Not only is it extremely difficult to assess the effects of such risks, it often is impossible to identify their coming existence. For example, few banks were prepared to mitigate the new types of fraud and security risks associated with Apple Pay and its competitors—because few in the industry anticipated their very existence. No one can know what will happen in the future. We only know that something will happen.
Warnings and Guardrails
Managing against unknown risk can be compared to driving down a mountain highway. The yellow lines that mark the lanes are comparable to a bank’s policies and procedures. They tell a bank how to operate to reach its objective.
A driver who veers outside those yellow lines typically will encounter a warning track or “rumble strips.” For a bank, those rumble strips are the key process indicators that management and boards monitor to detect if they are veering out of compliance or taking on unacceptable risk.
Beyond the rumble strips there are guardrails. Hitting the rails will cause some damage, but they are the last safety measure that keeps a car from going over the edge. These are comparable to regulatory penalties or enforcement actions: They can be costly and damaging, but often they are the last protection against failure.
These guides are like the major components of an ERM program. Monitoring and managing in response to them not only will help avoid failure but will minimize the risk of costly penalties while also helping to keep the bank moving toward achieving its goals.
Note, though, that there are still unknown risks and hazards, such as unexpected weather and blind corners. It is important to manage the predictable risks effectively in order to be ready to respond quickly to the unexpected hazards. If the bank already is veering outside its safety zone, even a small unforeseen hazard can have catastrophic results.

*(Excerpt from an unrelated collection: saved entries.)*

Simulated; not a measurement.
{"formula": "GaAlO3", "space_group": "C2/m", "property": "core-level shift in X-ray photoemission", "of": {"line": "Al 2p", "reference": "aluminium, in space group 225"}, "method": {"name": "r²SCAN without spin–orbit coupling, with a core electron taken out of one atom in a supercell of 60 atoms, and the valence electrons relaxed (ΔSCF). Our own script subtracts the reference crystal's result", "program": "VASP 6.6.1, with our DFT code and pydefect 0.10.1 for a charged supercell's images", "known_error": "In our tests on 16 lines of oxides with a gap, 11 shifts were 0.4 to 1.5 eV above the measured ones, by 1.1 on average, and the others, which were Ti's and those of the narrow-gap Bi₂O₂Se, were up to 0.8 below them."}, "notes": ["The hole leaves the supercell charged. The screening part includes a correction of +0.73 eV for its periodic images, with the electrons' permittivity of 3.3 to 3.4 that our DFT code gives in r²SCAN.", "Where Al is bonded to oxygen or fluorine, as here, its line is less sure than usual. In our tests on oxides, a second code's shifts differed from VASP's by 0.3 to 0.5 eV.", "Counted from the valence band's top, as the known error's measurements of such crystals are too, a shift tells as much of that top as of the atom's charge. Counted from the Fermi level, as most spectra are, the line would lie higher by up to that top's real distance from the conduction band. The top is r²SCAN's, whose error differs between kinds of state, so a small shift between two crystals with unlike tops may be the functional's.", "A positive shift is a higher binding energy than the reference's. The initial-state part is from the level's depth in the ground state, and the screening part is positive where the hole is screened less well than in the reference. Satellites, vibrations and surfaces are left out.", "The level's depth is from the crystal's own cell, and the screening part from two runs of the supercell with the same settings, with the hole and without. There the hole's atom is a species of its own, and the others may have softer PAW files.", "The reference was calculated at its measured structure.", "The remaining notes are on the crystal's structure and ground state.", "The gap in r²SCAN is typically 20 to 30% too narrow, by our tests."], "structure": {"cell": {"a": 12.003, "b": 2.954, "c": 5.724, "beta": 104.26}, "sites": [["Ga", "4i", 0.0915, 0, 0.2969], ["Al", "4i", 0.3399, 0, 0.1816], ["O", "4i", 0.1651, 0, 0.6174], ["O", "4i", 0.1751, 0, 0.0611], ["O", "4i", 0.4988, 0, 0.2409]], "relaxed_in": "r²SCAN", "starting_structure": "an ordered model of a disordered alloy, made by putting other elements into a structure from the Materials Project or the Crystallography Open Database and relaxing it with the learned potential PET-OMat"}, "values": {"binding_energy_from_the_valence_band_top_eV": 72.33, "binding_energy_shift_eV": -0.37, "initial_state_part_eV": -2.77, "screening_part_eV": 2.39, "counted_from": "the valence band's top", "reference_counted_from": "the Fermi level"}, "ground_state": {"method": "r²SCAN", "program": "our DFT code", "energy_above_hull_meV_per_atom": 2, "magnetic_order": "none"}, "run_times": {"this_property": ["Our DFT code, r²SCAN DFPT permittivity and Born charges with their ground state (10 atoms, 96 k-points, 96-point k-mesh for the density and further k-points of its own for the field's response): 9 s on 16 vCPUs (AMD EPYC).", "pydefect, image-charge correction: 1 s on 4 vCPUs (Intel Xeon).", "Its runs, timed or not, include those on its reference."]}}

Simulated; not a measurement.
{"formula": "Ba6Sr2Pt", "space_group": "Fm-3m", "property": "plasma frequency and Fermi velocity", "method": {"name": "r²SCAN", "program": "The DFT code and BoltzTraP2 26.3.1", "known_error": "In our tests on 28 metals, its plasma frequencies missed the measured ones by 13% in the median and were mostly too high, most of all in the magnets Fe and FeSn, at 1.7 and 2.6 times the measured."}, "notes": ["BoltzTraP2 interpolated the bands from 120 irreducible k-points. The sums over the Fermi surface are at 300 K, without spin–orbit coupling. The plasma frequency is Drude's, unscreened. All electrons are taken to have one mean free path λ, which isn't calculated. Correlations that make electrons heavier are left out.", "These are the figures of the magnetic order that is given, and can change much with that order.", "The remaining notes are on the crystal's structure and ground state.", "r²SCAN can give a metal moments that are too large, or that the real one lacks, and can choose the wrong order."], "caution": "The crystal's structure or ground state is in some doubt; see the notes after the results.", "structure": {"cell": {"a": 12.814}, "sites": [["Ba", "24e", 0.2433, 0, 0], ["Sr", "8c", 0.25, 0.25, 0.25], ["Pt", "4a", 0, 0, 0]], "relaxed_in": "r²SCAN", "starting_structure": "a calculated one from the Alexandria database"}, "values": {"plasma_frequency_eV": 1.99, "rms_fermi_velocity_1e5_m_per_s": 3.32, "resistivity_times_mean_free_path_1e-16_ohm_m2": 43.7, "spin_polarisation_of_current_percent": -12}, "ground_state": {"method": "r²SCAN", "program": "dft", "energy_above_hull_meV_per_atom": 9, "magnetic_order": "ferromagnetic", "kind_of_order_is_decided_in_this_method": false}, "notes_on_the_results": {"notes": ["The mean plasma frequency is 1.32 eV for the majority spin and 1.49 eV for the minority spin, which add in squares. In these sums the two spins have 0.38 and 0.43 states per eV and atom, with root-mean-square velocities of 3.22 and 3.41 × 10⁵ m/s. With one relaxation time, the current's spin polarisation is 12%, in favour of the minority spin.", "The remaining notes are on the crystal's structure and ground state.", "The magnetic order is undecided, since no order with opposed spins was tried."]}, "run_times": {"this_property": ["r²SCAN single point with band energies, 7 runs (9 atoms, 6×6×6 k-mesh, spin-polarised): from 19 s (bands at 10 k-points) to 66 s (bands at 320 k-points) on 16 vCPUs (AMD EPYC), summing to 5.0 min.", "BoltzTraP2, band interpolation and Boltzmann transport, 4 runs (9 atoms): from 3 s (14 bands, 10 irreducible k-points) to 4 s (15 bands, 47 irreducible k-points) on 4 vCPUs (AMD EPYC), summing to 14 s.", "Together these used 81 vCPU-minutes."]}}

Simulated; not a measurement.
{"formula": "VIrGa", "space_group": "Cmcm", "property": "magnetic ground state among collinear orders", "method": {"name": "r²SCAN", "program": "dft", "known_error": "On metals of V to Ni other than oxides and halides in our tests, it told rightly whether a magnet has a net moment or is an antiferromagnet in 82 of 96, made strong magnets' net moments 14% too large on average, and gave moments to 13 of 22 that have no magnetic order. Its competing phases and elements may have used any of our builds. Put on one zero, their energies agreed within 0.13 meV per atom in nine of ten, but about one magnetic run in fifty ended in another state."}, "notes": ["The moments are spins alone, and a site's is that within a sphere whose radius is about 0.4 of its atom's shortest bond.", "The values with spin–orbit coupling rest on a further run, with no atom moved and the spins started along c. All the others leave it out.", "Plain r²SCAN's moments in the antiferromagnetic metals that we tested were about right where the measured ones are large, but 1 to 2 μB too high where those are about 2 μB or less. Plain r²SCAN also gives moments, small or large, to many metals that have no magnetic order."], "caution": "Some of these results are doubtful; see the notes after them.", "values": {"magnetic_order": "antiferromagnetic", "kind_of_order_is_decided_in_this_method": true, "net_moment_μB_per_formula_unit": 0.0, "site_moments_μB": {"V": [1.14, -1.14], "Ir": [0.05, -0.05]}, "with_spin_orbit": {"sizes_of_spin_moments_μB": {"V": 1.13}}, "without_it_on_the_same_k_points": {"sizes_of_spin_moments_μB": {"V": 1.15}}, "list_of_orders": [{"order": "the ground state's order (spins opposed in all of the V–V pairs at 2.51 Å, none at 4.20 Å and none at 4.46 Å)", "energy_meV_per_magnetic_atom": -46}, {"order": "spins opposed in all of the V–V pairs at 2.51 Å, none at 4.20 Å and all at 4.46 Å", "energy_meV_per_magnetic_atom": -37}, {"order": "spins opposed in all of the V–V pairs at 2.51 Å, all at 4.20 Å and half at 4.46 Å (0.9 μB on V)", "energy_meV_per_magnetic_atom": -22}, {"order": "parallel spins (0.1 μB on V)", "energy_meV_per_magnetic_atom": 0}]}, "structure": {"cell": {"a": 4.201, "b": 9.448, "c": 4.174}, "sites": [["V", "4c", 0, 0.0735, 0.25], ["Ir", "4c", 0, 0.4055, 0.25], ["Ga", "4c", 0, 0.7518, 0.25]], "relaxed_in": "r²SCAN", "starting_structure": "a calculated one from the Alexandria database"}, "ground_state": {"method": "r²SCAN", "program": "dft", "energy_above_hull_meV_per_atom": 35}, "notes_on_the_results": {"notes": ["By their coarse meshes of k-points, the list's energies can be several meV off.", "Spins are opposed in all of the V–V pairs at 2.51 Å. The spins form alternating (101) layers, 1.5 Å apart. Only some starts reach its moments, and DFT often gives such a metal moments that the real one lacks, so this one's may not be real.", "This is the lowest state found from 18 collinear starts. The list's distances and energies, per V, are from rougher runs with fewer k-points, on one structure close to the final one. With the two compared states relaxed and with the full k-points, this state lies 33 meV per V below the state without moments."]}}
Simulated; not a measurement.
{"formula": "KAg2ZnF5", "space_group": "Immm", "property": "electric field gradients and quadrupole couplings", "method": {"name": "r²SCAN", "program": "dft", "known_error": "In our tests on 74 crystals, 83 quadrupole couplings of various elements lay typically 10% from the measured ones, and within 25% four times in five, though small ones can be far off."}, "notes": ["The gradients are for atoms at rest. Vzz is the tensor's principal value of largest size. A coupling is the size of eQVzz/h, for the isotope's tabulated quadrupole moment Q (Stone, IAEA, INDC(NDS)-0833, 2021). A site's number counts its element's sites in the structure's order.", "The remaining notes are on the crystal's structure and ground state.", "r²SCAN puts Cu's and Ag's filled d levels too high, so such a compound's gap is typically 1 to 2 eV too narrow, and can close."], "caution": "Some of these results are doubtful; see the notes after them.", "values": {"sites": {"K": {"Vzz_1e21_V_per_m2": 1.48, "asymmetry": 0.54, "isotope": "39K", "quadrupole_coupling_size_MHz": 2.15, "highest_NQR_line_MHz": 1.13}, "Ag": {"Vzz_1e21_V_per_m2": 4.64, "asymmetry": 0.95}, "Zn": {"Vzz_1e21_V_per_m2": 0.54, "asymmetry": 0.3, "Vzz_axis": "along b", "isotope": "67Zn", "quadrupole_coupling_size_MHz": 1.58, "highest_NQR_line_MHz": 0.465}, "F1": {"Vzz_1e21_V_per_m2": 7.12, "asymmetry": 0.75}, "F2": {"Vzz_1e21_V_per_m2": 6.18, "asymmetry": 0.21}}}, "structure": {"cell": {"a": 3.943, "b": 5.787, "c": 11.594}, "sites": [["K", "2a", 0, 0, 0], ["Ag", "4j", 0.5, 0, 0.2835], ["Zn", "2c", 0.5, 0.5, 0], ["F", "2d", 0.5, 0, 0.5], ["F", "8l", 0, 0.2439, 0.3749]], "relaxed_in": "r²SCAN", "starting_structure": "a calculated one from the Alexandria database"}, "ground_state": {"method": "r²SCAN", "program": "dft", "energy_above_hull_meV_per_atom": 51, "magnetic_order": "none"}, "notes_on_the_results": {"notes": ["Where the asymmetry is near 1, Vzz's sign and axis say little."]}, "run_times": {"this_property": ["r²SCAN single point with electric field gradients (9 atoms, 320 k-points): 20 s on 4 vCPUs (Intel Xeon)."]}}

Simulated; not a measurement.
{"formula": "PtCu2Zn", "space_group": "I-4m2", "property": "electric field gradients and quadrupole couplings", "method": {"name": "r²SCAN", "program": "our DFT code", "known_error": "In our tests on 74 crystals, 83 quadrupole couplings of various elements lay typically 10% from the measured ones, and within 25% four times in five, though small ones can be far off."}, "notes": ["The gradients are for atoms at rest. Vzz is the tensor's principal value of largest size. A coupling is the size of eQVzz/h, for the isotope's tabulated quadrupole moment Q (Stone, IAEA, INDC(NDS)-0833, 2021). A site's number counts its element's sites in the structure's order. The gradients are calculated with harder PAW data than usual, which can change the gradients at elements other than Pt by about a tenth.", "Spin–orbit coupling is left out, which can move the gradients at and beside Pt. In our tests it moved some heavy elements' by next to nothing, and Bi's in Bi₂Se₃ by over half.", "The gradient at Pt is what is left of large parts that cancel. In our repeats of gradients over 0.3 × 10²¹ V/m² that passed our other checks, our DFT code's and VASP's sizes differed by over a quarter at 3 of 36 sites of Pd and 12 of 55 of Pt."], "caution": "Some of these results are doubtful; see the notes after them.", "values": {"sites": {"Cu1": {"Vzz_1e21_V_per_m2": 4.01, "asymmetry": 0.0, "isotope": "63Cu", "quadrupole_coupling_size_MHz": 21.3, "highest_NQR_line_MHz": 10.7}, "Cu2": {"Vzz_1e21_V_per_m2": -2.27, "asymmetry": 0.0, "isotope": "63Cu", "quadrupole_coupling_size_MHz": 12.0, "highest_NQR_line_MHz": 6.02}, "Zn": {"Vzz_1e21_V_per_m2": -1.9, "asymmetry": 0.0, "isotope": "67Zn", "quadrupole_coupling_size_MHz": 5.61, "highest_NQR_line_MHz": 1.68}}}, "structure": {"cell": {"a": 3.765, "c": 7.296}, "sites": [["Pt", "2a", 0, 0, 0], ["Cu", "2b", 0, 0, 0.5], ["Cu", "2c", 0, 0.5, 0.25], ["Zn", "2d", 0, 0.5, 0.75]], "relaxed_in": "r²SCAN", "starting_structure": "a calculated one from the Alexandria database"}, "ground_state": {"method": "r²SCAN", "program": "our DFT code", "energy_above_hull_meV_per_atom": 25, "magnetic_order": "none"}, "notes_on_the_results": {"notes": ["By Löwdin's projections, Pt's d orbitals hold 9.34 electrons, and dxy + dx²−y² − (dxz + dyz)/2 − dz² is 0.00, with z along the axis of Vzz. These counts move charge from anions to cations, so they compare only between sites with like neighbours, and to about 0.03 electron. A positive imbalance makes Vzz more positive, but uneven p orbitals, which aren't counted, often outweigh it.", "At Cu1, Cu2 and Zn, a coarser mesh of k-points may change the gradient by up to a quarter, or by 0.04 × 10²¹ V/m² where it is small.", "The remaining notes are on the crystal's structure and ground state.", "The crystal lies 25 meV per atom above another structure of this formula, one built by analogy in space group P4/mmm."]}, "run_times": {"this_property": ["Our DFT code, r²SCAN single point with electric field gradients (4 atoms, 21,296 k-points, 800 eV cutoff): 90 s on 16 vCPUs (AMD EPYC).", "Our DFT code, r²SCAN single point with electric field gradients (4 atoms, 7,776 k-points, 800 eV cutoff): 1.7 min on 4 vCPUs (AMD EPYC).", "Our DFT code, r²SCAN single point (4 atoms, 3,888 k-points): 25 s on 4 vCPUs (AMD EPYC).", "Together these used 32 vCPU-minutes."]}}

Sustainable Risk Management: A Cultural View
The highway analogy is illustrative, but it has an important limitation: It addresses only the systems, processes, and technical aspects of ERM. As crucial as these tools are, they are secondary in importance to the vital cultural foundation that must be present in order for ERM—and ultimately sustainable risk management—to be effective.
ERM cannot succeed without complete support from the board and C-suite. The board must be active in asking strategic questions to validate management’s focus on risk management, identify gaps in the system, and establish and support a formal structure for identifying, assessing, and addressing risks and opportunities.
Clear ownership of the effort is important, and the bank must appoint a high-level executive responsible for the ERM process and program. At the same time, though, all members of the organization must recognize their own particular responsibilities.
For example, managers in all areas should be encouraged to participate in identifying and discussing risk and should understand the bank’s tolerance for opportunity and related risk. In addition, employees at all levels and in all functions should understand what risks the organization will and will not accept as well as their own specific responsibilities for helping to manage and mitigate risks.
These responsibilities can range from simple and obvious roles such as protecting cash in teller drawers to more complex responsibilities such as maintaining customer satisfaction and competitive position. In short, ERM and long-term sustainability must become embedded in the bank’s culture at all levels and in all positions.
By moving to this next level of ERM maturity—a level where ERM is embraced actively and embedded deeply in the organization—it is possible to advance beyond compliance alone and begin to add genuine value to the organization through better allocation of resources, improved decision-making, greater transparency, a stronger reputation among all stakeholders, and, ultimately, long-term sustainability.